NRS685A.185. Multi-state agreement to collect premium tax on multi-state risks.  


Latest version.
  •       1.  The Commissioner may, with the approval of the State Board of Examiners, on behalf of the State enter into a multi-state agreement to preserve the ability of this State to collect premium tax on multi-state risks.

          2.  If, within 18 months after the Commissioner enters into a multi-state agreement pursuant to subsection 1, the Commissioner conducts a hearing pursuant to the provisions of chapter 233B of NRS concerning participation in the multi-state agreement, the Commissioner shall submit to the State Board of Examiners and to the Director of the Legislative Counsel Bureau for transmittal to the Legislature a report concerning the findings of the Commissioner pursuant to the hearing.

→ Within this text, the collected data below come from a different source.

Relaxed surfaces of MnCu3Pt4 (R-3m)

Miller indices refer to the conventional cell with roughly a = 5.4 Å, c = 13.0 Å. A slab's termination, or an adsorbate's site, needn't be the most stable one. Unless it was free, the lattice is the bulk crystal's, which may come from another functional.

A (10-11) slab (12 Cu, 4 Mn and 16 Pt atoms), relaxed in r2SCAN with the first 16 atoms held:
32
Lattice="5.4976 0 0 0 9.1033 0 0 0 20.9735" pbc="T T F"
Mn 0 2.943 5.686
Mn 2.749 7.495 5.686
Pt 1.366 0.679 5.943
Pt 4.132 0.679 5.943
Cu 2.749 2.907 5.927
Pt 1.383 5.231 5.943
Pt 4.115 5.231 5.943
Cu 0 7.459 5.927
Cu 1.374 2.062 8.121
Cu 4.123 2.062 8.121
Pt 0 4.337 8.121
Pt 2.749 4.337 8.121
Cu 1.374 6.613 8.121
Cu 4.123 6.613 8.121
Pt 0 8.889 8.121
Pt 2.749 8.889 8.121
Cu 0 1.205 10.336
Pt 1.377 3.495 10.341
Pt 4.121 3.495 10.341
Cu 2.749 5.757 10.336
Pt 1.372 8.047 10.341
Pt 4.126 8.047 10.341
Mn 2.749 1.208 10.387
Mn 0 5.759 10.387
Pt 0 2.596 12.511
Pt 2.749 2.588 12.549
Pt 0 7.14 12.549
Pt 2.749 7.148 12.511
Cu 1.36 0.352 12.589
Cu 4.138 0.352 12.589
Cu 1.389 4.903 12.589
Cu 4.109 4.903 12.589

A (10-11) slab (12 Cu, 4 Mn and 16 Pt atoms), relaxed in r2SCAN with the first 16 atoms held:
32
Lattice="5.4976 0 0 0 9.1033 0 0 0 20.9735" pbc="T T F"
Cu 1.361 0.367 5.884
Cu 4.137 0.367 5.884
Pt 0 2.613 5.948
Pt 2.749 2.598 5.926
Cu 1.388 4.919 5.884
Cu 4.11 4.919 5.884
Pt 0 7.15 5.926
Pt 2.749 7.164 5.948
Cu 0 1.231 8.121
Mn 2.749 1.231 8.121
Pt 1.374 3.507 8.121
Pt 4.123 3.507 8.121
Mn 0 5.783 8.121
Cu 2.749 5.783 8.121
Pt 1.374 8.059 8.121
Pt 4.123 8.059 8.121
Cu 1.37 2.087 10.343
Cu 4.128 2.087 10.343
Pt 2.749 4.35 10.335
Cu 1.379 6.639 10.343
Cu 4.119 6.639 10.343
Pt 0 8.901 10.335
Pt 0 4.33 10.367
Pt 2.749 8.882 10.367
Pt 1.362 0.701 12.52
Pt 4.135 0.701 12.52
Cu 2.749 2.927 12.538
Pt 1.386 5.253 12.52
Pt 4.111 5.253 12.52
Cu 0 7.479 12.538
Mn 0 2.965 12.795
Mn 2.749 7.516 12.795

A (10-11) slab with F added as an adsorbate (24 Cu, 1 F, 8 Mn and 32 Pt atoms, net moment 0.1 μB), relaxed in r2SCAN with the first 32 atoms held:
65
Lattice="5.4976 9.1033 0 -5.4976 9.1033 0 0 0 20.9735" pbc="T T F"
Pt 0 2.613 5.948
Cu -1.388 4.919 5.884
Cu 1.388 4.919 5.884
Pt 0 7.15 5.926
Pt -2.749 7.164 5.948
Pt 2.749 7.164 5.948
Cu -4.137 9.471 5.884
Cu -1.361 9.471 5.884
Cu 1.361 9.471 5.884
Cu 4.137 9.471 5.884
Pt -2.749 11.701 5.926
Pt 0 11.716 5.948
Pt 2.749 11.701 5.926
Cu -1.388 14.022 5.884
Cu 1.388 14.022 5.884
Pt 0 16.253 5.926
Cu 0 1.231 8.121
Pt -1.374 3.507 8.121
Pt 1.374 3.507 8.121
Cu -2.749 5.783 8.121
Mn 0 5.783 8.121
Cu 2.749 5.783 8.121
Pt -4.123 8.059 8.121
Pt -1.374 8.059 8.121
Pt 1.374 8.059 8.121
Pt 4.123 8.059 8.121
Mn -2.749 10.335 8.121
Cu 0 10.335 8.121
Mn 2.749 10.335 8.121
Pt -1.374 12.611 8.121
Pt 1.374 12.611 8.121
Mn 0 14.886 8.121
Cu -1.381 6.638 10.342
Cu 1.381 6.638 10.342
Pt 0 8.902 10.324
Cu -4.127 11.19 10.342
Cu 4.127 11.19 10.342
Pt -2.746 13.453 10.328
Pt 2.747 13.453 10.328
Cu -1.373 15.739 10.337
Cu 1.374 15.739 10.337
Pt 0 18.006 10.328
Pt 0 4.329 10.363
Pt -2.751 8.886 10.358
Pt 2.751 8.886 10.358
Cu -1.359 11.195 10.361
Cu 1.359 11.195 10.361
Pt 0 13.427 10.381
Pt -1.384 5.241 12.513
Pt 1.384 5.241 12.512
Cu 0 7.463 12.527
Pt -4.135 9.798 12.514
Pt -1.361 9.773 12.509
Pt 1.36 9.774 12.509
Pt 4.135 9.799 12.514
Cu -2.749 12.019 12.51
Cu 2.748 12.019 12.511
Pt -1.391 14.372 12.504
Pt 1.391 14.371 12.504
Cu 0 16.587 12.534
Mn 0.001 2.957 12.806
Mn -2.748 7.512 12.802
Mn 2.748 7.513 12.803
Mn -0.001 12.071 13.024
F -0.013 12.145 14.813
Relaxed crystal structures

SiH2Br2 (Fdd2), relaxed in r2SCAN+rVV10:
{"group": "Fdd2", "cell": {"a": 13.228, "b": 15.358, "c": 4.506}, "sites": [["Si", "8a", 0, 0, 0], ["H", "16b", 0.01, 0.0806, 0.8262], ["Br", "16b", 0.1127, 0.2373, 0.5308]]}

CHBr3 (P-3), relaxed in r2SCAN+rVV10:
{"group": "P-3", "cell": {"a": 6.24, "c": 6.85}, "sites": [["C", "2d", "2/3", "1/3", 0.3292], ["H", "2d", "2/3", "1/3", 0.4874], ["Br", "6g", 0.3593, 0.049, 0.2462]]}

NH4Br3 (Cm), relaxed in r2SCAN+rVV10:
{"group": "Cm", "cell": {"a": 6.016, "b": 6.05, "c": 8.196, "beta": 111.53}, "sites": [["N", "2a", 0, 0, 0], ["H", "2a", 0.1811, 0, 0.0738], ["H", "2a", 0.9072, 0, 0.0827], ["H", "4b", 0.957, 0.139, 0.9221], ["Br", "2a", 0.5917, 0, 0.2258], ["Br", "2a", 0.5023, 0, 0.5067], ["Br", "2a", 0.4007, 0, 0.7839]]}

Br2·H2O (Cmcm), relaxed in r2SCAN+rVV10:
{"group": "Cmcm", "cell": {"a": 6.389, "b": 5.056, "c": 10.955}, "sites": [["O", "4c", 0, 0.5346, 0.25], ["H", "8g", 0.1203, 0.6506, 0.25], ["Br", "8f", 0, 0.1588, 0.0768]]}

(H2S)(Br2) (Imm2), relaxed in r2SCAN+rVV10:
{"group": "Imm2", "cell": {"a": 8.202, "b": 6.157, "c": 4.104}, "sites": [["S", "2a", 0, 0, 0], ["H", "4d", 0, 0.1603, 0.2248], ["Br", "4c", 0.3507, 0, 1.0401]]}

(H2O2)(Br2) (P21/c), relaxed in r2SCAN+rVV10:
{"group": "P2_1/c", "cell": {"a": 5.658, "b": 5.965, "c": 5.715, "beta": 87.66}, "sites": [["O", "4e", -0.039, 0.0096, 0.1218], ["H", "4e", -0.1167, 0.8641, 0.1436], ["Br", "4e", 0.3328, -0.0056, 0.3843]]}

Br2·H2O (C2/c), relaxed in r2SCAN+rVV10:
{"group": "C2/c", "cell": {"a": 6.473, "b": 5.011, "c": 11.098, "beta": 98.29}, "sites": [["O", "4e", 0, 0.0283, 0.25], ["H", "8f", 0.1125, 0.1442, 0.2851], ["Br", "8f", 0.0102, 0.3431, 0.578]]}

HBr3 (P-1), relaxed in r2SCAN+rVV10:
{"group": "P-1", "cell": {"a": 5.719, "b": 11.246, "c": 4.733, "alpha": 86.53, "beta": 44.46, "gamma": 90.87}, "sites": [["Br", "2i", 0.5552, 0.2487, 0.0217], ["Br", "2i", 0.1542, 0.0704, 0.0033], ["Br", "2i", 0.1288, 0.4307, 0.0346], ["H", "2i", 0.3763, 0.188, 0.4181]]}

HBr2 (C2/m), relaxed in r2SCAN+rVV10:
{"group": "C2/m", "cell": {"a": 4.831, "b": 6.419, "c": 9.728, "beta": 100.11}, "sites": [["H", "4i", 0.1299, 0, 0.2421], ["Br", "4i", 0.1821, 0, 0.599], ["Br", "4i", 0.3355, 0, 0.1495]]}

HBr2 (P-1), relaxed in r2SCAN+rVV10:
{"group": "P-1", "cell": {"a": 3.994, "b": 6.712, "c": 7.596, "alpha": 61.88, "beta": 83.05, "gamma": 57.32}, "sites": [["Br", "2i", -0.0386, 0.3468, 0.3523], ["Br", "2i", -0.013, 0.096, 0.1005], ["H", "2i", -0.0093, 0.5529, 0.1768]]}

H2Br3 (P-1), relaxed in r2SCAN+rVV10:
{"group": "P-1", "cell": {"a": 3.972, "b": 6.762, "c": 11.515, "alpha": 69.91, "beta": 81.57, "gamma": 55.94}, "sites": [["Br", "2i", -0.1055, 0.4231, 0.2209], ["Br", "2i", -0.0362, 0.1223, 0.0595], ["Br", "2i", -0.0754, 0.8276, 0.407], ["H", "2i", -0.0685, 0.6059, 0.1179], ["H", "2i", 0.3187, 0.6941, 0.3612]]}

HBr3 (P21), relaxed in r2SCAN+rVV10:
{"group": "P2_1", "cell": {"a": 4.039, "b": 4.896, "c": 12.943, "beta": 123.88}, "sites": [["Br", "2a", 0.0076, 0, 0.0829], ["Br", "2a", 0.0395, 0.3197, 0.2246], ["Br", "2a", 0.0418, 0.7242, 0.4039], ["H", "2a", 0.0532, 0.9622, 0.3383]]}

HBr2 (P-1), relaxed in HSE06+D3:
{"group": "P-1", "cell": {"a": 4.069, "b": 6.951, "c": 7.464, "alpha": 62.68, "beta": 83.88, "gamma": 56.99}, "sites": [["Br", "2i", -0.0236, 0.3444, 0.352], ["Br", "2i", -0.0064, 0.0936, 0.0972], ["H", "2i", -0.0015, 0.5476, 0.1838]]}

HBr2 (P21/c), relaxed in r2SCAN+rVV10:
{"group": "P2_1/c", "cell": {"a": 4.046, "b": 5.082, "c": 17.819, "beta": 125.24}, "sites": [["Br", "4e", 0.0188, 0.1592, 0.0508], ["Br", "4e", 0.0306, 0.5696, 0.181], ["H", "4e", 0.0457, 0.8012, 0.1353]]}

HBr2 (P21/c), relaxed in r2SCAN+rVV10:
{"group": "P2_1/n", "cell": {"a": 12.391, "b": 4.017, "c": 6.572, "beta": 109.77}, "sites": [["Br", "4e", 0.0936, -0.0146, -0.0117], ["Br", "4e", 0.3397, -0.008, -0.0133], ["H", "4e", 0.3638, 0.1825, 0.1842]]}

          3.  The State Board of Examiners shall review and may accept the findings of the Commissioner. If the Commissioner finds and the State Board of Examiners accepts that because of the effect of the multi-state agreement on the gross receipt of premiums collected in this State:

          (a) It is in the best interest of the State to continue to participate in the multi-state agreement, the State Board of Examiners may approve the State’s continued participation in the multi-state agreement.

          (b) It is not in the best interest of the State to continue to participate in the multi-state agreement, the State Board of Examiners may approve the State’s withdrawal from the multi-state agreement.